These concessions are offered by the municipalities for a simple reason: they consider it unfair or inappropriate for them to be adding to the cost of affordable housing, while at the same time requiring the developers to reduce the price of that housing. So they do what they reasonably can to eliminate those costs.

It is notable that these concessions generally remain fixed over time, and are granted uniformly to all eligible developments. They certainly are not adjusted to meet any prescribed standard nor to satisfy any viability criteria relevant to any particular development.

The value of these concessions is also relatively modest. They typically represent no more than a small fraction of the price write-down associated with the affordable housing. They are determined by what the municipality can reasonably give and not by what might be required to sustain by any development.

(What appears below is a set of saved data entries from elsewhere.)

formula & space group & functional & layer thickness between outermost nuclei [Å] & layer strain when freed [%] & layer spacing in the crystal [Å] & shortest contact between layers [Å] \\
\hline
SrNbP & P4/nmm & r²SCAN+rVV10 & 6.07 & 0.6 & 10.15 & 4.79 \\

First-principles data

WTaS2Te2, sheet by vdW-DF-cx -> heat of formation -0.49 eV/atom
rhombohedral La2O6ScTi [R-3, No. 148] by PBEsol (remark: doubtful: it includes the strain energy of another functional's geometry) -> heat of formation -3.40 eV/atom
Ba2SrP2O8 [R-3m] by revTPSS (remark: doubtful: it includes the strain energy of another functional's geometry) -> heat of formation -2.92 eV/atom
monoclinic ordered Al0.5Ga0.5P0.75As0.25 [Pm, No. 6] by PBE -> heat of formation -0.48 eV/atom
Sr2Hf2SiCl5 [Immm] by PBEsol -> heat of formation -1.60 eV/atom
tetragonal Cu2HfSe4Zn [I-4, No. 82] by MACE-MPA-0 (machine-learned potential) -> heat of formation -0.61 eV/atom
orthorhombic ordered Hf1.5Zr0.5N [Amm2, No. 38] by PBE -> heat of formation -1.24 eV/atom
trigonal ReS3SeSn [P3m1, No. 156] by PBE+D3(BJ) -> heat of formation -0.21 eV/atom
ordered Hf0.5Ti0.5Te3, sheet by PBEsol -> heat of formation -0.54 eV/atom
hexagonal Br3N3Ni2Sc2 [P-6m2, No. 187] by PBE -> heat of formation -0.32 eV/atom
orthorhombic O8Ti2VW [Cmm2, No. 35] by LDA (remark: doubtful) -> heat of formation -3.16 eV/atom
monoclinic AuCl4In [C2/m, No. 12] by PBE+D3(BJ) -> heat of formation -0.77 eV/atom
orthorhombic ordered MnSe0.5Te0.5 [C222, No. 21] by PBEsol -> heat of formation -0.10 eV/atom
cubic AgAsCl6CsRb [F-43m, No. 216] by MACE-MPA-0 (machine-learned potential) -> heat of formation -1.31 eV/atom
monoclinic Al2As3In2N [Pm, No. 6] by optB88-vdW (remark: doubtful: it includes the strain energy of another functional's geometry) -> heat of formation -0.33 eV/atom
cubic IrPt [Pm-3m, No. 221] by revTPSS -> heat of formation 0.41 eV/atom
monoclinic AgKSc2Se4 [P2/m, No. 10] by PBE (remark: doubtful: it includes the strain energy of another functional's geometry) -> heat of formation -1.38 eV/atom
orthorhombic ordered Sn0.25Ge0.75S [Cmmm, No. 65] by PET-OMAD-S (machine-learned potential) -> heat of formation -0.31 eV/atom
orthorhombic NbO4Ru [Cmmm, No. 65] by PBE -> heat of formation -1.84 eV/atom
monoclinic ordered Sn0.25Si0.75O2 [C2, No. 5] by WC (remark: doubtful: it includes the strain energy of another functional's geometry) -> heat of formation -2.45 eV/atom
LiMn5F12 [Cmmm] by PBE+U -> heat of formation -2.95 eV/atom
rhombohedral ordered Hf0.5Zr0.25Ti0.25O2 [R3m, No. 160] by PBEsol -> heat of formation -3.41 eV/atom
tetragonal CCrNW [I-4m2, No. 119] by PET-OMat-S (machine-learned potential) -> heat of formation -0.03 eV/atom
monoclinic Ge2Ni3PdSi2 [Pm, No. 6] by RPBE (remark: doubtful: it includes the strain energy of another functional's geometry) -> heat of formation -0.35 eV/atom
rhombohedral Cd3In2O6 [R3m, No. 160] by LAK (remark: doubtful: it includes the strain energy of another functional's geometry) -> heat of formation -1.61 eV/atom
rhombohedral AlN3Sc2 [R3, No. 146] by PET-OMat-S+D3(BJ) (machine-learned potential) -> heat of formation -1.71 eV/atom
cubic BaO3Zr [Pm-3m, No. 221], initialized in the R3m phase by PBE (remark: doubtful: it includes the strain energy of another functional's geometry) -> heat of formation -3.28 eV/atom [lab value: formation enthalpy -1779.5 kJ/mol (298 K)]
cubic perovskite BaGeO3, optimized from Pm-3m input geometry by WC -> heat of formation -2.27 eV/atom
trigonal Al3AsNSb [P3m1, No. 156] by PBEsol -> heat of formation -0.19 eV/atom
trigonal ordered Ge0.5Sn0.5VC [P3m1, No. 156] by PBEsol (remark: doubtful: it includes the strain energy of another functional's geometry) -> heat of formation 0.49 eV/atom
rhombohedral Ga2NP [R3m, No. 160] by LDA -> heat of formation -0.34 eV/atom
CoFe [P4/nmm] by PET-OMat-S (machine-learned potential) -> heat of formation 0.05 eV/atom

Here is a final important point. While it is true that most programs do provide these concessions, there are many that do not. That these programs can produce affordable housing in the absence of concessions is proof by itself that they are not needed to make IZ work.

IZ works only with up-zoning

Under this thesis, up-zoning is necessary because the increased density allowed by the up-zoning is seen as a necessary way of paying for the affordable housing.

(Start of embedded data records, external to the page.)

DFT results

Formula; Space group; Method; Result
TlGdP₄O₁₂; C2/c, No. 15; r²SCAN; magnetization 0.33 T
C₈H₁₈Cl₃FeN₂O₆; C2, No. 5; r2SCAN+U+rVV10; magnetization 0.16 T
PbZnBP₂O₉; P1̄, No. 2; r²SCAN; magnetization 0.069 T
CuMnSbS₄; Imma, No. 74; r²SCAN; "magnetization 0.33 T; degree of spin polarisation at the Fermi energy 34 %"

The experience in the US does not support this. The vast majority of 500 or so programs there apply IZ to all approvals, including developments proceeding “as-of-right” with no density increase. It is only in the dozen or so “big city” programs that IZ is tied to up-zoning. This occurs, not because IZ needs up-zoning, but because virtually all development in those cities needs up-zoning.

IZ relies on density bonusing

Density bonusing refers to offering additional density to compensate developers for providing affordable housing. The additional density is automatically granted on some standard basis fixed in advance and applicable to all eligible developments.

Density bonusing is rooted in an old way of thinking about inclusionary zoning. It comes out of early programs, and especially the so-called incentive-based (or voluntary) programs. In these programs, the developers are asked to provide affordable housing, and so must be rewarded amply to secure their participation. (This approach is reflected in the continued use of the term ‘incentives’, although ‘concessions’ and ‘compensation’ are more suitable terms under mandatory programs.)
These programs have been proven to be ineffectual, and so they are no longer considered as useful vehicles for IZ. While they still do exist, they have lost all relevance for new programs.

There is another reason for the change in thinking. Density bonusing represents bad planning practice. This is because the affordable housing obligation is established first, and then the density increase automatically follows. In other words, this means that affordable housing trumps all other planning considerations with regard to the allocation of density.

Mandatory programs typically take the opposite approach. In these programs, the permitted density is first determined by appropriate planning grounds, and then the standard affordable housing obligation is applied.

This approach is used by all of the “big city” IZ programs, where up-zonings are prevalent. It is also the practice in the City of Toronto when applying s37: the appropriate density is first established and then the community benefits negotiated, not the other way around.